→ PROVIDED PASSAGE:
-=-=-=-=-

NOTE H – FAIR VALUE OF FINANCIAL ASSETS AND LIABILITIES

The carrying value of the Company’s current financial instruments, which include cash and cash equivalents, accounts receivable, accounts payable, notes payable, and short-term debt, approximates its fair value because of the short-term maturity of these instruments. At March 31, 2013, the fair value of the Company’s long-term debt was estimated using discounted cash flows analysis, based on the Company’s current incremental borrowing rates for similar types of borrowing arrangements which are considered to be level two inputs. There have been no transfers in or out of level two for the three month period ended March 31, 2013. Based on the analysis performed, the fair value and the carrying value of the Company’s long-term debt approximates its carrying value as of March 31, 2013 and December 31, 2012.

-=-=-=-=-

→ YOUR TASK: According to the note on fair value of financial assets and liabilities, what method was used to estimate the fair value of the Company's long-term debt at March 31, 2013?

→ EXTRACTED RECORDS:
-=-=-=-=-

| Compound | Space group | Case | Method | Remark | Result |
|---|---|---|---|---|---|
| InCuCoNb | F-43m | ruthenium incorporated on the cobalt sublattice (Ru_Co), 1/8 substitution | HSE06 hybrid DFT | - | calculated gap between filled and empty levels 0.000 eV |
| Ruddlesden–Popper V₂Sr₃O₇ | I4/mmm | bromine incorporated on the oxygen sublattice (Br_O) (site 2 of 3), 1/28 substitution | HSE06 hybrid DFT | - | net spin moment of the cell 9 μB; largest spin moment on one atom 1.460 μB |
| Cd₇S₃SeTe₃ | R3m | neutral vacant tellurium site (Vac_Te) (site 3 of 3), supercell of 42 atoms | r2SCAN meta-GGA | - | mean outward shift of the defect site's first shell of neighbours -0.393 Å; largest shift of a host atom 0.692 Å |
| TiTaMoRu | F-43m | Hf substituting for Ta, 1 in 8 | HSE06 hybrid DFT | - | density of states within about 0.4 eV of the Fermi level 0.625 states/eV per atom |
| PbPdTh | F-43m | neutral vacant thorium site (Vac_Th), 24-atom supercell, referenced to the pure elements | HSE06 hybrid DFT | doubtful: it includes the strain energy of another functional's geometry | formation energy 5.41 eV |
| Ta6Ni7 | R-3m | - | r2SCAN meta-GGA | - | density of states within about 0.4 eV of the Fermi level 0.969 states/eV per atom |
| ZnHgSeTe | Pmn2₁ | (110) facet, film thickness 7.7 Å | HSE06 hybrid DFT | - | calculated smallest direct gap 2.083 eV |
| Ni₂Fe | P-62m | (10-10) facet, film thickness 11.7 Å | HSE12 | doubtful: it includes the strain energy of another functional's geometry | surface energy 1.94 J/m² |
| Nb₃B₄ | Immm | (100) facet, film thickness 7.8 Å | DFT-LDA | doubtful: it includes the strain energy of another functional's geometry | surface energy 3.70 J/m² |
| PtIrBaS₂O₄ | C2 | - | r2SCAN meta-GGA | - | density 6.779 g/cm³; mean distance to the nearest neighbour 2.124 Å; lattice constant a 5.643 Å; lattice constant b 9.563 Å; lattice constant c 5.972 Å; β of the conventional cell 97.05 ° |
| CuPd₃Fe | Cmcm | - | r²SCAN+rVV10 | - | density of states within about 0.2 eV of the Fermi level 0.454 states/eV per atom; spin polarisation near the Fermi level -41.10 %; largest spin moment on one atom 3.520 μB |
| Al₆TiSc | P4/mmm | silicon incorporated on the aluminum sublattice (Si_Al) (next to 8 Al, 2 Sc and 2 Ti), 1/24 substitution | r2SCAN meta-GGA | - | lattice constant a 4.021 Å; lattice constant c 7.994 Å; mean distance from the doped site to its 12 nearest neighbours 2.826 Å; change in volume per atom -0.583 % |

-=-=-=-=-

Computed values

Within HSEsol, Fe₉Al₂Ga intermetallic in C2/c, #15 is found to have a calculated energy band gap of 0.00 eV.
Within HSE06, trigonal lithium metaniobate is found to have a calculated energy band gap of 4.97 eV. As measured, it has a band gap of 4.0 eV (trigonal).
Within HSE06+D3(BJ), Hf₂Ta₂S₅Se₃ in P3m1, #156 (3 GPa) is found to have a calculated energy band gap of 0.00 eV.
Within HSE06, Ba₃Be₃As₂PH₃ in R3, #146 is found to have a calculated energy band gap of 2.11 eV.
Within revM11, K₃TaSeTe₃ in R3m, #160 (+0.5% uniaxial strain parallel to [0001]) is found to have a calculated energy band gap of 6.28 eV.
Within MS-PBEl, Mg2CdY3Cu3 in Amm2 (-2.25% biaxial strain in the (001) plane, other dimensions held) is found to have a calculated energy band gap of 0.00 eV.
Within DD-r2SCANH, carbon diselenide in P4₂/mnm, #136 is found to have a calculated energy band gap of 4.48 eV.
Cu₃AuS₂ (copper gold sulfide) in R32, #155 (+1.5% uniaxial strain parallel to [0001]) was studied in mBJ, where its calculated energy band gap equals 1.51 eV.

-=-=-=-=-

→ COMPLETED TASK: Discounted cash flows analysis, based on the Company's current incremental borrowing rates for similar types of borrowing arrangements.